I think the only thing is that it's much for flexible. Imagine trying to write a driver or something in C#.
The other thing is that it's much faster. Though today computers are fasting enough to run C# and C++ at unnoticeable speeds, imagine a background application or service running on your computer, refreshing 100x per second, and having that service be written in C#.
The only alternative with C# on non-windows systems is Mono, which works fine for casual programs... but there are enough subtle differences between .net and mono that make it questionable as a crossplatform option.

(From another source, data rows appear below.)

Relaxed structures: AuRhTe2

In AuRhTe2, every Au atom was replaced by Ag or In. Each began in the structure of AuRhTe2, and the atoms and the lattice relaxed within its symmetry.

AuRhTe2 (R-3m), relaxed in optB88-vdW (VASP):
{"group": "R-3m", "cell": {"a": 4.008, "c": 23.715}, "sites": [["Au", "3a", 0, 0, 0], ["Rh", "3b", 0, 0, 0.5], ["Te", "6c", 0, 0, 0.1102]]}

AuRhTe2 (R-3m), relaxed in r2SCAN (our DFT code):
{"group": "R-3m", "cell": {"a": 3.997, "c": 23.416}, "sites": [["Au", "3a", 0, 0, 0], ["Rh", "3b", 0, 0, 0.5], ["Te", "6c", 0, 0, 0.1104]]}

AuRhTe2 (R-3m), relaxed in MS1 (VASP):
{"group": "R-3m", "cell": {"a": 4.003, "c": 23.036}, "sites": [["Au", "3a", 0, 0, 0], ["Rh", "3b", 0, 0, 0.5], ["Te", "6c", 0, 0, 0.111]]}

AuRhTe2 (R-3m), relaxed in AM05 (SIESTA):
{"group": "R-3m", "cell": {"a": 3.953, "c": 23.601}, "sites": [["Au", "3a", 0, 0, 0], ["Rh", "3b", 0, 0, 0.5], ["Te", "6c", 0, 0, 0.1104]]}

AgRhTe2 (R-3m), unstable to distortion according to a learned potential, relaxed in r2SCAN (our DFT code):
{"group": "R-3m", "cell": {"a": 3.984, "c": 23.955}, "sites": [["Ag", "3a", 0, 0, 0], ["Rh", "3b", 0, 0, 0.5], ["Te", "6c", 0, 0, 0.111]]}

AgRhTe2 (R-3m), unstable to distortion according to a learned potential, relaxed in MS1 (VASP):
{"group": "R-3m", "cell": {"a": 3.99, "c": 23.572}, "sites": [["Ag", "3a", 0, 0, 0], ["Rh", "3b", 0, 0, 0.5], ["Te", "6c", 0, 0, 0.1117]]}

AgRhTe2 (R-3m), unstable to distortion according to a learned potential, relaxed in AM05 (SIESTA):
{"group": "R-3m", "cell": {"a": 3.941, "c": 23.976}, "sites": [["Ag", "3a", 0, 0, 0], ["Rh", "3b", 0, 0, 0.5], ["Te", "6c", 0, 0, 0.1107]]}

InRhTe2 (R-3m), unstable to distortion according to a learned potential, relaxed in optB88-vdW (VASP):
{"group": "R-3m", "cell": {"a": 3.815, "c": 28.929}, "sites": [["In", "3a", 0, 0, 0], ["Rh", "3b", 0, 0, 0.5], ["Te", "6c", 0, 0, 0.1151]]}

InRhTe2 (R-3m), unstable to distortion according to a learned potential, relaxed in r2SCAN (our DFT code):
{"group": "R-3m", "cell": {"a": 3.807, "c": 28.536}, "sites": [["In", "3a", 0, 0, 0], ["Rh", "3b", 0, 0, 0.5], ["Te", "6c", 0, 0, 0.1155]]}

InRhTe2 (R-3m), unstable to distortion according to a learned potential, relaxed in MS1 (VASP):
{"group": "R-3m", "cell": {"a": 3.806, "c": 28.304}, "sites": [["In", "3a", 0, 0, 0], ["Rh", "3b", 0, 0, 0.5], ["Te", "6c", 0, 0, 0.1164]]}

InRhTe2 (R-3m), unstable to distortion according to a learned potential, relaxed in AM05 (SIESTA):
{"group": "R-3m", "cell": {"a": 3.745, "c": 28.655}, "sites": [["In", "3a", 0, 0, 0], ["Rh", "3b", 0, 0, 0.5], ["Te", "6c", 0, 0, 0.1143]]}

InRhTe2 (R-3m), held on the lattice of AuRhTe2, relaxed in PBEsol (our DFT code):
{"group": "R-3m", "cell": {"a": 3.965, "c": 23.219}, "sites": [["In", "3a", 0, 0, 0], ["Rh", "3b", 0, 0, 0.5], ["Te", "6c", 0, 0, 0.1152]]}

InRhTe2 (R-3m), held on the lattice of AuRhTe2, relaxed in r2SCAN (our DFT code):
{"group": "R-3m", "cell": {"a": 3.998, "c": 23.414}, "sites": [["In", "3a", 0, 0, 0], ["Rh", "3b", 0, 0, 0.5], ["Te", "6c", 0, 0, 0.1149]]}

InRhTe2 (R-3m), held on the lattice of AuRhTe2, relaxed in MS1 (VASP):
{"group": "R-3m", "cell": {"a": 4.003, "c": 23.038}, "sites": [["In", "3a", 0, 0, 0], ["Rh", "3b", 0, 0, 0.5], ["Te", "6c", 0, 0, 0.116]]}

InRhTe2 (R-3m), held on the lattice of AuRhTe2, relaxed in AM05 (SIESTA):
{"group": "R-3m", "cell": {"a": 3.953, "c": 23.604}, "sites": [["In", "3a", 0, 0, 0], ["Rh", "3b", 0, 0, 0.5], ["Te", "6c", 0, 0, 0.1147]]}

Relaxed structures: Ge

Films of Ge with (110) faces were cut to different thicknesses. Hydrogen caps every broken bond. The in-plane lattice was held at the bulk's, and all atoms relaxed.

The (110) surface of Ge (Ia-3), 4.9 Å film, hydrogen-capped, relaxed in LDA (GPAW):
16
Lattice="5.9609 0 0 -1.987 5.62 0 0 0 19.2381" pbc="T T F"
H 4.081 3.559 6.264
H 2.611 5.601 6.595
H 0.174 2.996 7.156
Ge 3.546 4.579 7.299
H 2.721 0.096 7.755
Ge 1.31 0.166 8.427
Ge 0.547 2.431 8.562
Ge 2.573 3.595 9.249
Ge 4.519 2.219 9.989
Ge 2.11 5.541 10.676
Ge -0.28 5.506 10.812
H 1.17 1.192 11.483
Ge -0.839 3.465 11.939
H 2.766 5.378 12.082
H 0.437 2.924 12.643
H 3.982 3.629 12.974

The (110) surface of Ge (Ia-3), 7.3 Å film, hydrogen-capped, relaxed in LDA (GPAW):
20
Lattice="5.9609 0 0 -1.987 5.62 0 0 0 21.6719" pbc="T T F"
H 4.114 3.639 6.358
H 4.681 0.108 6.647
H 0.338 3.015 7.021
Ge 3.589 4.685 7.376
H 2.803 0.085 7.82
Ge 1.395 0.238 8.485
Ge 0.613 2.496 8.467
Ge 2.578 3.684 9.304
Ge 4.559 2.279 9.845
Ge 4.19 0.025 10.774
Ge -0.216 5.595 10.898
Ge -0.585 3.341 11.827
Ge 1.396 1.936 12.368
Ge 3.361 3.124 13.205
Ge 2.579 5.382 13.187
H 1.171 5.535 13.851
Ge 0.385 0.935 14.296
H 3.636 2.605 14.651
H -0.707 5.512 15.025
H -0.14 1.981 15.314

The (110) surface of Ge (Ia-3), 9.7 Å film, hydrogen-capped, relaxed in LDA (GPAW):
24
Lattice="5.9609 0 0 -1.987 5.62 0 0 0 24.1058" pbc="T T F"
H 4.027 3.56 6.366
H 4.584 0.016 6.669
H 0.26 3.04 7.079
Ge 3.524 4.613 7.39
H 2.749 0.068 7.709
Ge 1.358 0.204 8.409
Ge 0.568 2.462 8.498
Ge 2.552 3.618 9.353
Ge 4.536 2.226 9.914
Ge -0.256 5.567 10.818
Ge 2.166 5.578 10.832
Ge -0.619 3.356 11.877
Ge 1.384 1.94 12.229
Ge 3.347 3.019 13.287
Ge 2.55 5.306 13.274
Ge 0.586 0.804 14.192
Ge 0.573 5.017 14.753
Ge 0.145 2.761 15.608
Ge 3.714 2.753 15.697
H 3.122 4.019 16.397
Ge 3.174 0.645 16.716
H 0.792 2.663 17.026
H 4.448 0.113 17.436
H 2.014 0.768 17.74

Relaxed surfaces of ZrTcP (P-62m)

Miller indices refer to the conventional cell with roughly a = 6.8 Å, c = 3.5 Å. A slab's termination, or an adsorbate's site, needn't be the most stable one. Unless it was free, the lattice is the bulk crystal's, which may come from another functional.

A (11-21) slab (9 P, 9 Tc and 9 Zr atoms), relaxed in PBE with the first 9 atoms held:
27
Lattice="7.6282 0 0 -1.3406 7.5094 0 0 0 21.1406" pbc="T T F"
P 4.639 2.503 9.946
P 1.649 5.006 9.946
Zr 3.265 0.181 10.17
Zr -0.396 3.246 10.17
Tc 6.166 0.482 10.544
Tc -0.61 6.155 10.544
Zr 4.243 5.068 10.719
P 0.824 0.985 11.168
Tc 2.38 2.843 11.195
P 3.012 0.519 7.503
P -0.019 3.057 7.503
Zr 5.539 1.379 7.832
Zr 0.384 5.695 7.832
Zr 2.649 3.163 8.246
Tc 5.453 4.248 8.337
Tc 3.224 6.115 8.337
P 5.546 6.624 8.492
Tc 0.793 0.947 8.79
Zr 4.798 2.081 12.57
Zr 1.206 5.089 12.57
Tc 2.326 0.492 12.837
Tc 0.076 2.376 12.837
P 6.229 4.391 12.776
P 3.228 6.903 12.776
Zr 5.857 6.995 12.986
Tc 3.82 4.563 13.349
P 2.307 2.755 13.668

A (11-21) slab (9 P, 9 Tc and 9 Zr atoms), relaxed in PBE with the first 14 atoms held:
27
Lattice="7.6282 0 0 -1.3406 7.5094 0 0 0 21.1406" pbc="T T F"
P 2.307 2.755 6.223
Tc 3.82 4.563 6.542
Zr 5.857 6.995 6.905
Tc 2.326 0.492 7.053
Tc 0.076 2.376 7.053
P 6.229 4.391 7.114
P 3.228 6.903 7.114
Zr 4.798 2.081 7.321
Zr 1.206 5.089 7.321
P 0.824 0.985 8.722
Tc 2.38 2.843 8.696
Zr 4.243 5.068 9.172
Tc 6.166 0.482 9.347
Tc -0.61 6.155 9.347
Zr 3.287 0.137 9.651
Zr -0.442 3.26 9.651
P 4.619 2.522 9.902
P 1.671 4.991 9.902
Tc 0.797 0.952 11.087
P 5.552 6.63 11.411
Tc 5.451 4.251 11.542
Tc 3.227 6.113 11.542
Zr 2.648 3.163 11.625
Zr 5.533 1.389 12.021
Zr 0.395 5.691 12.021
P 3.018 0.519 12.331
P -0.019 3.062 12.331

A (11-21) slab with N added as an adsorbate (1 N, 9 P, 9 Tc and 9 Zr atoms), relaxed in PBE with the first 15 atoms held:
28
Lattice="7.6282 0 0 -1.3406 7.5094 0 0 0 21.1406" pbc="T T F"
P 3.012 0.519 6.253
P -0.019 3.057 6.253
Zr 5.539 1.379 6.582
Zr 0.384 5.695 6.582
Zr 2.649 3.163 6.996
Tc 5.453 4.248 7.087
Tc 3.224 6.115 7.087
P 5.546 6.624 7.242
Tc 0.793 0.947 7.54
P 4.639 2.503 8.696
P 1.649 5.006 8.696
Zr 3.265 0.181 8.92
Zr -0.396 3.246 8.92
Tc 6.166 0.482 9.294
Tc -0.61 6.155 9.294
Zr 4.276 5.112 9.474
Tc 2.423 2.9 9.834
P 0.828 0.972 9.868
P 6.235 4.522 11.323
Zr 1.217 5.135 11.288
P 3.213 6.905 11.273
Tc 2.366 0.559 11.532
Zr 4.897 2.087 11.462
Tc 0.178 2.419 11.588
Zr 5.769 7.19 11.945
Tc 3.834 4.65 12.107
P 2.38 2.827 12.359
N 6.455 1.466 12.692

A (11-21) slab with N added as an adsorbate (1 N, 9 P, 9 Tc and 9 Zr atoms), relaxed in PBE with the first 14 atoms held:
28
Lattice="7.6282 0 0 -1.3406 7.5094 0 0 0 21.1406" pbc="T T F"
P 2.307 2.755 6.223
Tc 3.82 4.563 6.542
Zr 5.857 6.995 6.905
Tc 2.326 0.492 7.053
Tc 0.076 2.376 7.053
P 6.229 4.391 7.114
P 3.228 6.903 7.114
Zr 4.798 2.081 7.321
Zr 1.206 5.089 7.321
P 0.824 0.985 8.722
Tc 2.38 2.843 8.696
Zr 4.243 5.068 9.172
Tc 6.166 0.482 9.347
Tc -0.61 6.155 9.347
Zr 3.295 0.144 9.612
Zr -0.437 3.269 9.612
P 4.623 2.529 9.902
P 1.677 4.996 9.902
Tc 0.822 0.982 11.06
P 5.611 6.702 11.323
Zr 2.637 3.149 11.658
Tc 5.452 4.311 11.651
Tc 3.286 6.125 11.651
Zr 5.569 1.4 12.019
Zr 0.4 5.728 12.019
P 3.048 0.503 12.358
P -0.04 3.089 12.358
N 3.787 4.523 12.659

A (11-21) slab (9 P, 9 Tc and 9 Zr atoms), relaxed in PBE with the first 15 atoms held:
27
Lattice="7.6282 0 0 -1.3406 7.5094 0 0 0 21.1406" pbc="T T F"
P 3.012 0.519 6.253
P -0.019 3.057 6.253
Zr 5.539 1.379 6.582
Zr 0.384 5.695 6.582
Zr 2.649 3.163 6.996
Tc 5.453 4.248 7.087
Tc 3.224 6.115 7.087
P 5.546 6.624 7.242
Tc 0.793 0.947 7.54
P 4.639 2.503 8.696
P 1.649 5.006 8.696
Zr 3.265 0.181 8.92
Zr -0.396 3.246 8.92
Tc 6.166 0.482 9.294
Tc -0.61 6.155 9.294
Zr 4.276 5.107 9.494
P 0.828 0.989 9.836
Tc 2.403 2.87 9.836
Zr 4.817 2.092 11.309
Zr 1.212 5.109 11.309
Tc 2.327 0.514 11.531
Tc 0.097 2.381 11.531
P 6.245 4.405 11.525
P 3.238 6.922 11.526
Zr 5.882 7.025 11.728
Tc 3.831 4.576 12.079
P 2.321 2.772 12.348

Relaxed point defects in Rb8PbSn3Te12 (C2)

Each is one defect in a periodic cell, named by the atoms that it adds and removes. Nearby atoms may have rearranged, and its site needn't be the most stable one. Unless it was free, the lattice is the bulk crystal's, which may come from another functional.

One Te vacancy (Pb3Rb24Sn9Te35), relaxed in HSE06+D3(BJ):
71
Lattice="-8.6645 0 8.663 -4.2921 -11.5914 -8.6749 4.2921 -11.5914 8.6749" pbc="T T T"
Te -2.865 -9.804 -5.787
Sn -4.297 -11.779 -4.386
Sn -4.311 -7.865 -4.332
Te -5.729 -9.848 -2.916
Te -2.702 -13.264 -2.747
Te -2.674 -6.371 -2.713
Te -6.958 -13.321 -1.694
Te -2.738 -17.996 -1.582
Te -1.434 -9.812 -1.469
Rb -0.039 -23.135 0.033
Rb -0.075 -19.66 0.035
Rb -0.016 -16.012 -0.021
Rb -4.332 -15.279 0.029
Pb -8.633 -11.794 -0.027
Rb -4.316 -11.603 -0.012
Rb -4.299 -8.107 -0.037
Sn -8.638 -7.887 -0.008
Rb -4.352 -4.427 0.058
Te -2.913 -21.434 1.462
Te -7.173 -9.778 1.458
Te -5.96 -18.039 1.636
Te -1.62 -6.411 1.605
Te -10.316 -13.298 1.659
Te -1.666 -13.31 1.677
Te -5.925 -13.274 2.732
Te -5.936 -6.469 2.673
Te -1.634 -1.72 2.701
Te -1.604 -17.921 2.758
Te -2.878 -9.841 2.88
Rb -8.563 -4.448 4.215
Rb -4.293 -19.694 4.312
Rb -8.667 -15.257 4.323
Rb -0.022 -15.247 4.341
Sn -4.286 -11.795 4.331
Rb -8.641 -11.578 4.321
Rb -8.647 -8.094 4.336
Sn -4.321 -7.905 4.333
Rb -4.457 -3.611 4.333
Rb -4.378 -16.061 4.363
Rb -0.043 -11.537 4.363
Rb -0.067 -8.07 4.407
Rb -0.035 -4.454 4.374
Te -5.743 -9.864 5.768
Te -2.786 -6.318 5.906
Te -7.062 -18.048 5.955
Te -2.695 -13.318 5.958
Te -7.16 -1.685 6.02
Te -6.973 -13.321 6.986
Te -7.028 -6.416 7.038
Te -2.724 -17.991 7.062
Te -5.817 -21.359 7.191
Te -1.474 -9.847 7.242
Pb 0.17 -12.02 8.476
Rb -4.309 -8.093 8.62
Sn -8.665 -7.889 8.644
Rb -4.345 -15.244 8.717
Pb -8.613 -11.803 8.698
Rb -4.322 -11.607 8.677
Sn -0.047 -7.953 8.686
Rb -4.317 -4.426 8.693
Rb -8.568 -3.726 8.73
Te -7.193 -9.743 10.157
Te -5.987 -18.015 10.275
Te -1.698 -13.287 10.329
Te -6.048 -13.267 11.448
Te -5.997 -6.465 11.382
Te -2.891 -9.877 11.523
Sn -4.347 -11.781 12.969
Rb -0.063 -11.601 12.991
Sn -4.326 -7.925 12.956
Te -5.794 -9.848 14.43
Relaxed crystal structures

NaEr(PO4)F (C2/m), relaxed in r2SCAN:
{"group": "C2/m", "cell": {"a": 8.842, "b": 6.869, "c": 6.424, "beta": 106.15}, "sites": [["Na", "4g", 0, 0.2049, 0], ["Er", "4i", 0.2167, 0, 0.6165], ["P", "4i", 0.3463, 0, 0.2236], ["O", "4i", 0.2411, 0, 0.9901], ["O", "4i", 0.4803, 0, 0.7727], ["O", "8j", 0.1942, 0.3231, 0.6537], ["F", "4i", 0.019, 0, 0.3114]]}

Be2(PO4)F (C2/c), relaxed in r2SCAN:
{"group": "C2/c", "cell": {"a": 7.82, "b": 5.84, "c": 8.969, "beta": 116.3}, "sites": [["Be", "8f", 0.1385, 0.2082, 0.0546], ["P", "4e", 0, 0.4857, 0.25], ["O", "8f", 0.1353, 0.3595, 0.8955], ["O", "8f", 0.1249, 0.349, 0.1953], ["F", "4a", 0, 0, 0]]}

Be2(PO4)F (P21), relaxed in r2SCAN:
{"group": "P2_1", "cell": {"a": 7.501, "b": 4.526, "c": 5.251, "beta": 111.81}, "sites": [["P", "2a", 0.7769, 0, -0.0369], ["Be", "2a", 0.1747, 0.024, 0.3158], ["Be", "2a", 0.3854, 0.0024, 0.9194], ["O", "2a", 0.7799, 0.8605, 0.7048], ["O", "2a", 0.9549, 0.944, 0.2121], ["O", "2a", 0.2724, 0.835, 1.0953], ["O", "2a", 0.6037, 0.8616, 0.0262], ["F", "2a", 0.2866, 0.9196, 0.6143]]}

Be2(PO4)F (P21), relaxed in r2SCAN:
{"group": "P2_1", "cell": {"a": 7.983, "b": 4.653, "c": 4.597, "beta": 107.7}, "sites": [["P", "2a", 0.8039, 0, 0.0765], ["Be", "2a", -0.0028, -0.0187, 0.6669], ["Be", "2a", 0.602, -0.0433, 0.4524], ["O", "2a", 0.8033, 0.9181, 0.7472], ["O", "2a", 0.9589, 0.8363, 0.3192], ["O", "2a", 0.1551, 0.8175, 0.8785], ["O", "2a", 0.6352, 0.9164, 0.1342], ["F", "2a", 0.4563, 0.7642, 0.496]]}

LiBPO4F (P21), relaxed in r2SCAN:
{"group": "P2_1", "cell": {"a": 8.031, "b": 4.46, "c": 5.555, "beta": 113.24}, "sites": [["P", "2a", 0.7943, 0, 0.975], ["B", "2a", 0.1597, 0.0092, 0.2782], ["Li", "2a", 0.3818, -0.0023, 0.8892], ["O", "2a", 0.8066, 0.8276, 0.7418], ["O", "2a", 0.9701, 0.9469, 0.2195], ["O", "2a", 0.2247, 0.8397, 0.0989], ["O", "2a", 0.635, 0.9148, 0.0351], ["F", "2a", 0.2595, 0.9175, 0.5357]]}

Be2(PO4)F (Cc), relaxed in r2SCAN:
{"group": "Cc", "cell": {"a": 5.176, "b": 13.856, "c": 4.517, "beta": 88.92}, "sites": [["Be", "4a", 0.3341, 0.055, 0.4995], ["Be", "4a", 0.83, 0.16, 0.52], ["P", "4a", 0.1381, 0.1423, -0.0033], ["O", "4a", 0.2954, 0.054, 0.861], ["O", "4a", 0.1079, 0.1205, 0.3351], ["O", "4a", 0.8752, 0.142, 0.8603], ["O", "4a", 0.2947, 0.2311, 0.9326], ["F", "4a", 0.6026, 0.0932, 0.413]]}

Be2(PO4)F (P1), relaxed in r2SCAN:
{"group": "P1", "cell": {"a": 4.766, "b": 4.844, "c": 4.043, "alpha": 113.99, "beta": 115.83, "gamma": 80.56}, "sites": [["P", "1a", 0, 0, 0], ["Be", "1a", 0.6089, 0.196, 0.379], ["Be", "1a", 0.2121, 0.4066, 0.8066], ["O", "1a", 0.2844, 0.1485, 0.4115], ["O", "1a", 0.921, 0.2411, 0.8019], ["O", "1a", 0.1022, 0.7123, 0.7496], ["O", "1a", 0.7257, 0.9522, 0.0621], ["F", "1a", 0.4969, 0.458, 0.2101]]}

NaBPO4F (P21), relaxed in r2SCAN:
{"group": "P2_1", "cell": {"a": 8.411, "b": 4.463, "c": 6.645, "beta": 120.32}, "sites": [["P", "2a", 0.8083, 0, 0.9987], ["B", "2a", 0.1857, 0.0067, 0.2392], ["Na", "2a", 0.352, -0.0533, 0.8153], ["O", "2a", 0.7888, 0.8256, 0.7872], ["O", "2a", 1.0038, 0.9483, 0.2107], ["O", "2a", 0.2141, 0.8382, 0.0685], ["O", "2a", 0.6684, 0.9281, 0.0675], ["F", "2a", 0.3154, 0.9225, 0.4657]]}

KBPO4F (Cc), relaxed in r2SCAN:
{"group": "Cc", "cell": {"a": 6.731, "b": 6.859, "c": 8.755, "beta": 112.29}, "sites": [["K", "4a", 0, 0.8725, 0], ["B", "4a", 0.0816, 0.6076, 0.668], ["P", "4a", 0.4274, 0.8448, 0.8363], ["O", "4a", 0.1924, 0.7973, 0.717], ["O", "4a", 0.4844, 0.0507, 0.7869], ["O", "4a", 0.4067, 0.8737, 0.0066], ["O", "4a", 0.5869, 0.6945, 0.8407], ["F", "4a", 0.2273, 0.4655, 0.6585]]}

Relaxed structures from a DFT study of gaseous AlH2(NEt2); name: (diethylamido)dihydridoaluminium

They can include metastable forms and fragments. An ion may have rearranged or come apart. Learned potentials proposed many of the starting structures.

The neutral form of AlH2(NEt2) (1 Al, 4 C, 12 H and 1 N atoms, singlet), relaxed in ωB97X-D3(BJ):
18
pbc="F F F"
Al 1.878 0.901 -1.307
H 1.822 0.759 -2.884
H 3.074 1.581 -0.519
C -0.811 -1.859 -0.607
C -0.62 -0.395 -1
N 0.525 0.254 -0.366
C 0.487 0.332 1.092
C -0.685 1.142 1.647
H 0.103 -2.439 -0.809
H -1.055 -1.971 0.461
H -1.638 -2.306 -1.181
H -0.478 -0.333 -2.092
H -1.55 0.164 -0.786
H 0.471 -0.681 1.536
H 1.431 0.792 1.429
H -1.654 0.671 1.423
H -0.693 2.157 1.219
H -0.607 1.229 2.743

The cation of AlH2(NEt2) (1 Al, 4 C, 12 H and 1 N atoms, charge +1, doublet), relaxed in ωB97X-D3(BJ):
18
pbc="F F F"
Al 1.615 0.086 1.59
H 1.829 1.552 2.079
H 2.194 -1.336 1.869
C 0.763 -1.574 -1.534
C -0.164 -1.248 -0.345
N 0.243 0.011 0.24
C -0.416 1.212 -0.224
C -1.595 1.534 0.717
H 0.442 -2.531 -1.971
H 1.809 -1.68 -1.209
H 0.703 -0.797 -2.31
H -0.074 -2.039 0.415
H -1.21 -1.177 -0.683
H -0.776 1.062 -1.254
H 0.305 2.044 -0.203
H -1.248 1.719 1.745
H -2.089 2.447 0.354
H -2.331 0.717 0.726

The anion of AlH2(NEt2) (1 Al, 4 C, 12 H and 1 N atoms, charge -1, doublet), relaxed in ωB97X-D3(BJ):
18
pbc="F F F"
Al 2.233 -0.11 -0.968
H 2.128 0.105 -2.586
H 3.196 0.967 -0.202
C -1.123 -1.834 -0.639
C -0.646 -0.412 -0.979
N 0.524 0.025 -0.257
C 0.318 0.327 1.14
C -0.378 1.674 1.389
H -0.315 -2.556 -0.832
H -1.407 -1.925 0.423
H -2.004 -2.117 -1.246
H -0.412 -0.375 -2.057
H -1.5 0.288 -0.835
H -0.257 -0.47 1.664
H 1.303 0.352 1.638
H -1.378 1.704 0.925
H 0.221 2.488 0.952
H -0.503 1.869 2.47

I'd have to say that you can do anything in c# that you can in C++. Integrating a native DLL into a c# application is quite trivial to accomplish, roughly the same idea of calling native code from Java.
You can't write device drivers that runs in kernel mode in C#. C# produces intermediate language that is interpreted by a virtual machine (.NET). All these stuff runs in user mode and WDM drivers run in kernel mode.
However, not all device drivers on Windows require kernel mode to run. The video drivers, and I believe the audio drivers, now run in user mode in both Windows Vista and Windows 7. Also there's now a User-Mode Driver Framework available from Microsoft. http://msdn.microsoft.com/en-us/Library/Windows/Hardware/ff557565(v=vs.85).aspx
Ultimately, even if C# does not run directly in Kernel mode it still has SYSTEM privileges and a basic access all areas pass. The special thing about Windows Kernel Space is the privileges the driver receives when loaded in Kernel memory therefore if I even get these privileges as a result of a memory corruption bug or whatever critical kernel bug it would be just as powerful as any device driver.
It really boils down to the privileges rather than space its running in.